◆ **TASK OBJECTIVE**
Type out the data below in its entirety, exactly as given.

◆ **INFORMATION PROVIDED**
[0.0, 4.324, -2.293], [0.0, 8.647, -2.293], [-4.324, 4.324, -2.293], [-4.324, 10.809, -0.764], [0.0, 2.162, -0.764], [0.0, 6.486, -0.764], [0.0, 10.809, -0.764], [-4.324, 6.486, -0.764], [-2.162, 6.486, 0.764], [-2.162, 10.809, 0.764], [-6.486, 6.486, 0.764], [2.162, 6.486, 0.764], [-2.162, 2.162, 0.764], [-2.162, 8.647, 2.293], [-6.486, 4.324, 2.293], [-6.486, 8.647, 2.293], [2.162, 8.647, 2.293], [-2.162, 4.324, 2.293], [0.0, 4.324, 3.822], [0.0, 8.647, 3.822], [-4.324, 4.324, 3.822], [-4.324, 8.647, 3.822], [-8.647, 4.324, 3.822], [0.0, 6.486, 5.35], [0.0, 10.809, 5.35], [-4.324, 6.486, 5.35], [-4.324, 10.809, 5.35], [0.0, 2.162, 5.35], [-6.504, 6.508, 6.938], [2.173, 6.442, 6.954], [-2.139, 2.216, 6.892], [-2.134, 6.561, 6.857], [-2.175, 10.765, 6.839], [-6.792, 4.282, 8.299], [-2.351, 8.648, 8.365], [2.216, 4.325, 8.478], [2.432, 8.698, 8.444], [-2.055, 4.325, 8.536], [0.013, 8.883, 9.201], [-4.487, 4.293, 9.332], [1.617, 4.323, 11.023], [-0.498, 0.383, 10.904], [-1.349, 3.312, 11.018], [-4.435, 2.318, 11.196], [-3.921, 10.321, 11.198], [-5.572, 6.006, 11.361], [0.06, 7.301, 11.377], [0.528, 2.281, 12.474], [2.454, 6.56, 12.597], [-7.196, 3.809, 12.565], [-0.29, 5.042, 12.592], [-2.278, 1.338, 12.567], [-4.836, 8.225, 12.656], [-1.843, 8.893, 12.646], [-3.341, 4.568, 12.614], [-2.581, 6.784, 14.014], [-4.736, 2.438, 13.972], [0.454, 7.788, 14.032], [-5.642, 5.753, 14.038], [-3.738, 10.222, 14.043], [-0.478, 0.196, 14.063], [1.717, 4.48, 14.116], [-1.455, 3.286, 14.074], [-6.775, 3.655, 15.248], [-0.522, 5.588, 15.272], [2.611, 6.762, 15.303], [-4.624, 7.982, 15.318], [0.789, 2.243, 15.254], [-1.645, 9.046, 15.303], [-3.553, 4.519, 15.285], [1.591, 9.818, 15.256], [-0.456, 0.209, 16.724], [-3.749, 10.261, 16.751], [-4.74, 2.449, 16.724], [0.413, 7.772, 16.768], [1.682, 4.5, 16.744], [-5.615, 5.76, 16.76], [-2.577, 6.761, 16.721], [-1.414, 3.272, 16.715], [2.667, 6.772, 18.086], [-4.695, 7.964, 18.072], [-1.614, 8.992, 18.057], [-0.494, 5.536, 18.062], [0.757, 2.339, 18.09], [-6.83, 3.614, 18.057], [-3.579, 4.529, 18.051], [-2.681, 1.231, 18.055], [-0.448, 0.234, 19.435], [-3.809, 10.297, 19.43], [-4.758, 2.428, 19.396], [0.383, 7.661, 19.438], [1.719, 4.566, 19.455], [-5.583, 5.824, 19.435], [-2.592, 6.75, 19.415], [-1.399, 3.203, 19.41]]}}], "notes_on_the_results": {"notes": ["in cells 1 and 2 the two interfaces together are rich in the semiconductor's anions, as the search could choose among a face's endings and add atoms; a real contact with fewer to draw on could have another barrier", "the search could add or remove atoms at the chemical potentials given, as if from a reservoir, and the interface energy includes what that gained; had the two crystals been their only source, with pure elements left over, the same cells would give 1.16 J/m², or less if those elements reacted in turn", "the calculated gap is 0.2 to 0.4 eV narrower than the measured one"]}, "run_times": ["structure search with the learned potential PET-MAD, 3 runs (66 to 158 atoms): 461 to 1,118 s each on 16 vCPUs (AMD EPYC, Intel Xeon).", "r²SCAN relaxation in our DFT code, 2 runs (146 to 158 atoms): 204 to 381 s each on 16 vCPUs (AMD EPYC).", "r²SCAN single point in our DFT code (158 atoms): 754 s on 60 vCPUs (AMD EPYC).", "r²SCAN single point in our DFT code (146 atoms): 232 s on 60 vCPUs (AMD EPYC)."]}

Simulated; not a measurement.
{"formula": "Nb3Si", "space_group": "P4_2/n", "property": "surface energy and work function", "of": {"face": "(1 1 0)", "termination": "Nb, with Nb at 0.24 Å, Nb at 0.47 Å and Si at 0.58 Å beneath it as cut"}, "method": {"name": "r²SCAN on a slab", "program": "dft", "known_error": "In our r²SCAN tests, work functions were 0.2 eV too low on average and up to 0.7 (37 faces of 16 crystals), and five elements' mean surface energies within 21% of measurement; compounds' are untested."}, "notes": ["The surface stress is rough: in our test on one face of a metal, it went from 0.8 to 1.9 N/m with the mesh and the thickness.", "The cut breaks 31.9 Nb–Nb (2.84 to 3.55 Å) and 15.9 Nb–Si (2.58 to 2.85 Å) bonds per nm², for the two new faces together.", "The slab is bare and stoichiometric. A learned potential (PET-OMat) chose its cut and starting positions, from which r²SCAN relaxed it. A reconstruction may have been missed, and no other thickness was tried."], "values": {"surface_energy_J_per_m2": 2.19, "work_function_eV": 3.66, "tensile_surface_stress_averaged_over_directions_N_per_m": 0.5, "outer_atoms_move_out_from_slab_middle_A": {"Nb": -0.27}}, "structure": {"origin_choice": 2, "cell": {"a": 10.227, "c": 5.206}, "sites": [["Nb", "8g", 0.0363, 0.5602, 0.2351], ["Nb", "8g", 0.1042, 0.2336, 0.0239], ["Nb", "8g", 0.153, 0.6652, 0.7158], ["Si", "8g", 0.0443, 0.2217, 0.5303]], "relaxed_in": "r²SCAN", "starting_structure": "a measured one from the Crystallography Open Database", "slab": {"atoms": 64, "thickness_A": 14.5, "surface_cell": {"a": 5.21, "b": 14.46, "gamma": 90.0}}}, "ground_state": {"method": "r²SCAN", "program": "dft", "energy_above_hull_meV_per_atom": 11, "magnetic_order": "none"}, "run_times": {"this_property": ["The learned potential PET-OMat, first guess at the structure, which DFT may not use (32 atoms): 9 s on 4 vCPUs (AMD EPYC).", "The learned potential PET-OMat, screening and relaxations of candidate slabs, 4 runs: from 46 s (at most 112 atoms, 1 face) to 4.2 min (at most 186 atoms, 2 faces) on 16 vCPUs, summing to 8.3 min.", "r²SCAN relaxation in a fixed cell, 4 runs (cell with vacuum, 7 steps): from 2.0 min (32 atoms, 28 k-points) to 19 min (64 atoms, 16 k-points) on 16 vCPUs, summing to 33 min.", "r²SCAN single point, 7 runs: from 33 s (32 atoms, 468 k-points) to 6.3 min (64 atoms, 44 k-points, cell with vacuum) on 16 vCPUs, summing to 18 min.", "Together these used 16 vCPU-hours.", "These runs were for 4 cuts of its faces together."]}}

◆ **PROBLEM SOLUTION**
[0.0, 4.324, -2.293], [0.0, 8.647, -2.293], [-4.324, 4.324, -2.293], [-4.324, 10.809, -0.764], [0.0, 2.162, -0.764], [0.0, 6.486, -0.764], [0.0, 10.809, -0.764], [-4.324, 6.486, -0.764], [-2.162, 6.486, 0.764], [-2.162, 10.809, 0.764], [-6.486, 6.486, 0.764], [2.162, 6.486, 0.764], [-2.162, 2.162, 0.764], [-2.162, 8.647, 2.293], [-6.486, 4.324, 2.293], [-6.486, 8.647, 2.293], [2.162, 8.647, 2.293], [-2.162, 4.324, 2.293], [0.0, 4.324, 3.822], [0.0, 8.647, 3.822], [-4.324, 4.324, 3.822], [-4.324, 8.647, 3.822], [-8.647, 4.324, 3.822], [0.0, 6.486, 5.35], [0.0, 10.809, 5.35], [-4.324, 6.486, 5.35], [-4.324, 10.809, 5.35], [0.0, 2.162, 5.35], [-6.504, 6.508, 6.938], [2.173, 6.442, 6.954], [-2.139, 2.216, 6.892], [-2.134, 6.561, 6.857], [-2.175, 10.765, 6.839], [-6.792, 4.282, 8.299], [-2.351, 8.648, 8.365], [2.216, 4.325, 8.478], [2.432, 8.698, 8.444], [-2.055, 4.325, 8.536], [0.013, 8.883, 9.201], [-4.487, 4.293, 9.332], [1.617, 4.323, 11.023], [-0.498, 0.383, 10.904], [-1.349, 3.312, 11.018], [-4.435, 2.318, 11.196], [-3.921, 10.321, 11.198], [-5.572, 6.006, 11.361], [0.06, 7.301, 11.377], [0.528, 2.281, 12.474], [2.454, 6.56, 12.597], [-7.196, 3.809, 12.565], [-0.29, 5.042, 12.592], [-2.278, 1.338, 12.567], [-4.836, 8.225, 12.656], [-1.843, 8.893, 12.646], [-3.341, 4.568, 12.614], [-2.581, 6.784, 14.014], [-4.736, 2.438, 13.972], [0.454, 7.788, 14.032], [-5.642, 5.753, 14.038], [-3.738, 10.222, 14.043], [-0.478, 0.196, 14.063], [1.717, 4.48, 14.116], [-1.455, 3.286, 14.074], [-6.775, 3.655, 15.248], [-0.522, 5.588, 15.272], [2.611, 6.762, 15.303], [-4.624, 7.982, 15.318], [0.789, 2.243, 15.254], [-1.645, 9.046, 15.303], [-3.553, 4.519, 15.285], [1.591, 9.818, 15.256], [-0.456, 0.209, 16.724], [-3.749, 10.261, 16.751], [-4.74, 2.449, 16.724], [0.413, 7.772, 16.768], [1.682, 4.5, 16.744], [-5.615, 5.76, 16.76], [-2.577, 6.761, 16.721], [-1.414, 3.272, 16.715], [2.667, 6.772, 18.086], [-4.695, 7.964, 18.072], [-1.614, 8.992, 18.057], [-0.494, 5.536, 18.062], [0.757, 2.339, 18.09], [-6.83, 3.614, 18.057], [-3.579, 4.529, 18.051], [-2.681, 1.231, 18.055], [-0.448, 0.234, 19.435], [-3.809, 10.297, 19.43], [-4.758, 2.428, 19.396], [0.383, 7.661, 19.438], [1.719, 4.566, 19.455], [-5.583, 5.824, 19.435], [-2.592, 6.75, 19.415], [-1.399, 3.203, 19.41]]}}], "notes_on_the_results": {"notes": ["in cells 1 and 2 the two interfaces together are rich in the semiconductor's anions, as the search could choose among a face's endings and add atoms; a real contact with fewer to draw on could have another barrier", "the search could add or remove atoms at the chemical potentials given, as if from a reservoir, and the interface energy includes what that gained; had the two crystals been their only source, with pure elements left over, the same cells would give 1.16 J/m², or less if those elements reacted in turn", "the calculated gap is 0.2 to 0.4 eV narrower than the measured one"]}, "run_times": ["structure search with the learned potential PET-MAD, 3 runs (66 to 158 atoms): 461 to 1,118 s each on 16 vCPUs (AMD EPYC, Intel Xeon).", "r²SCAN relaxation in our DFT code, 2 runs (146 to 158 atoms): 204 to 381 s each on 16 vCPUs (AMD EPYC).", "r²SCAN single point in our DFT code (158 atoms): 754 s on 60 vCPUs (AMD EPYC).", "r²SCAN single point in our DFT code (146 atoms): 232 s on 60 vCPUs (AMD EPYC)."]}

Simulated; not a measurement.
{"formula": "Nb3Si", "space_group": "P4_2/n", "property": "surface energy and work function", "of": {"face": "(1 1 0)", "termination": "Nb, with Nb at 0.24 Å, Nb at 0.47 Å and Si at 0.58 Å beneath it as cut"}, "method": {"name": "r²SCAN on a slab", "program": "dft", "known_error": "In our r²SCAN tests, work functions were 0.2 eV too low on average and up to 0.7 (37 faces of 16 crystals), and five elements' mean surface energies within 21% of measurement; compounds' are untested."}, "notes": ["The surface stress is rough: in our test on one face of a metal, it went from 0.8 to 1.9 N/m with the mesh and the thickness.", "The cut breaks 31.9 Nb–Nb (2.84 to 3.55 Å) and 15.9 Nb–Si (2.58 to 2.85 Å) bonds per nm², for the two new faces together.", "The slab is bare and stoichiometric. A learned potential (PET-OMat) chose its cut and starting positions, from which r²SCAN relaxed it. A reconstruction may have been missed, and no other thickness was tried."], "values": {"surface_energy_J_per_m2": 2.19, "work_function_eV": 3.66, "tensile_surface_stress_averaged_over_directions_N_per_m": 0.5, "outer_atoms_move_out_from_slab_middle_A": {"Nb": -0.27}}, "structure": {"origin_choice": 2, "cell": {"a": 10.227, "c": 5.206}, "sites": [["Nb", "8g", 0.0363, 0.5602, 0.2351], ["Nb", "8g", 0.1042, 0.2336, 0.0239], ["Nb", "8g", 0.153, 0.6652, 0.7158], ["Si", "8g", 0.0443, 0.2217, 0.5303]], "relaxed_in": "r²SCAN", "starting_structure": "a measured one from the Crystallography Open Database", "slab": {"atoms": 64, "thickness_A": 14.5, "surface_cell": {"a": 5.21, "b": 14.46, "gamma": 90.0}}}, "ground_state": {"method": "r²SCAN", "program": "dft", "energy_above_hull_meV_per_atom": 11, "magnetic_order": "none"}, "run_times": {"this_property": ["The learned potential PET-OMat, first guess at the structure, which DFT may not use (32 atoms): 9 s on 4 vCPUs (AMD EPYC).", "The learned potential PET-OMat, screening and relaxations of candidate slabs, 4 runs: from 46 s (at most 112 atoms, 1 face) to 4.2 min (at most 186 atoms, 2 faces) on 16 vCPUs, summing to 8.3 min.", "r²SCAN relaxation in a fixed cell, 4 runs (cell with vacuum, 7 steps): from 2.0 min (32 atoms, 28 k-points) to 19 min (64 atoms, 16 k-points) on 16 vCPUs, summing to 33 min.", "r²SCAN single point, 7 runs: from 33 s (32 atoms, 468 k-points) to 6.3 min (64 atoms, 44 k-points, cell with vacuum) on 16 vCPUs, summing to 18 min.", "Together these used 16 vCPU-hours.", "These runs were for 4 cuts of its faces together."]}}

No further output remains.